The river is only fifteen feet wide here, and it is the color of chalk, like diluted Milk of Magnesia. Taking off my shoes, I wade in. Immediately my feet start to ache with cold. Turning over a stone, I look at its underside. The gray water drips off and a tiny larva wriggles to get out of the light. It's too small to identify it, maybe a miniscule stonefly. A huge blue dragonfly cruises over the river, darting past me.
There are lots of wildflowers up here. One of my students is on the ground with her laminated guidebook, puzzling over one specimen. I've been carrying these guides everywhere, but they're only helpful for about seventy-five percent of the common stuff. There's just too much life here to get it all in a book.

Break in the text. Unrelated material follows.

IrCu₂ (space group C2/m, monoclinic) | DFT (r2SCAN) | electronic density of states N(EF) with SO coupling: 0.52 per eV per atom | cohesive energy with SOC: 4.68 eV/atom
Sr₇CaMn₅Ti₃O₂₄ (space group Cm, monoclinic) | r2SCAN+U | NV (300 K): 7.5e+19 per cm³ | separation of the two highest valence bands in the VBM spin channel: 0.01 eV | energy offset to the valence-band maximum of the other spin channel: 0.06 eV
Pd3AuSb6Te2 (space group R-3) | DFT (r2SCAN) | nearest-neighbour Pd–Sb distance: 2.71 angstrom | nearest-neighbour Pd–Te distance: 2.73 angstrom | nearest-neighbour Au–Sb distance: 2.78 angstrom
ZnGa2TeS3 (space group P1) | r2SCAN shifted to the HSE06 gap | calculated absorption onset energy minus bandgap: 0.21 eV | photon energy at which the direct absorption coefficient reaches 10 μm⁻¹: 3.43 eV | direct-transition absorption coefficient α(589 nm): 0.00 per μm | ideal solar cell efficiency η (thickness L = 0.5 μm, direct absorption): 6.7 %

The flowers grow in so many colors, so many strategies for getting the scarce pollinators' attention in the brief summer. Yellows, purples, and blues predominate. The guidebook warns me about several of the purples: DO NOT EAT THIS! Some of them are poisonous. So are a few of the yellows. This is a beautiful place, but it's also a harsh place, and life clings to the edge. Poison is one good way not to get eaten, I suppose. Looking up the mountain, the trees give way to shrubs a hundred yards above us. A hundred yards more and there's only grass. Above that, I can only see rock.
Some of these plants have another strategy: rather than avoiding getting eaten, they invite it. Berries are the way some plants make use of animals to carry their seeds to new places. Bear scat, full of seeds, is all along the trails here. Each mound is a nursery where some new plant may grow in the fertile dung.
There is a kind of berry like a blueberry that grows on something that looks like a mix between evergreens and moss, only a few inches high. Some people call it "mossberry," appropriately. Some locals call it a blackberry. Matt tells us they're crowberries, as he gathers a handful. He eats some and then the students tentatively pick and eat some too.
We spend three hours there at the bridge, observing. There's so much to see. Some of us write, some draw, some stare at the peaks that surround us. A few doze off. I get out my watercolors and try to paint the landscape, but I'm quickly frustrated. There are so many greens and grays and blues, and I'm no good at mixing colors. I keep painting anyway. I can at least try to get the shapes right, I think, but I'm wrong about that, too. The mountains are stacked up in layers, and the lines look clean and clear at first, but when I try to focus on them they blur into one another. The hanging glacier at the end of the valley looms over us, silent and white and yet so eloquent. The glaciers are what made all of this, and even though they have retreated, the river runs with their tillage, the plants grow in their finely ground dust, the smooth slopes were ground smooth by millennia of ice.
Upstream, Brenden hooks his first-ever dolly varden. This is his first fish in Alaska. He is positively glowing with delight. He cradles it in his hand and then quickly returns it to the water pausing only to admire this vibrant glacial relic of a char. It too depends on the glacier.
The temperature is constantly shifting as the sun comes in and out of the clouds. Each part of the valley takes its turn being illuminated: the river shines like silver; the mountainside glows bright green and the rocks and bushes above the tree line cast sharp shadows; high in the valley small glaciers are bright ribbons streaking the blue granite. The clouds push the sunlight in ribbons across the valley. When we are suddenly in the light, we are warm.
After a few hours we walk back to the car. No one wants to go. For a while we drive in luminous silence.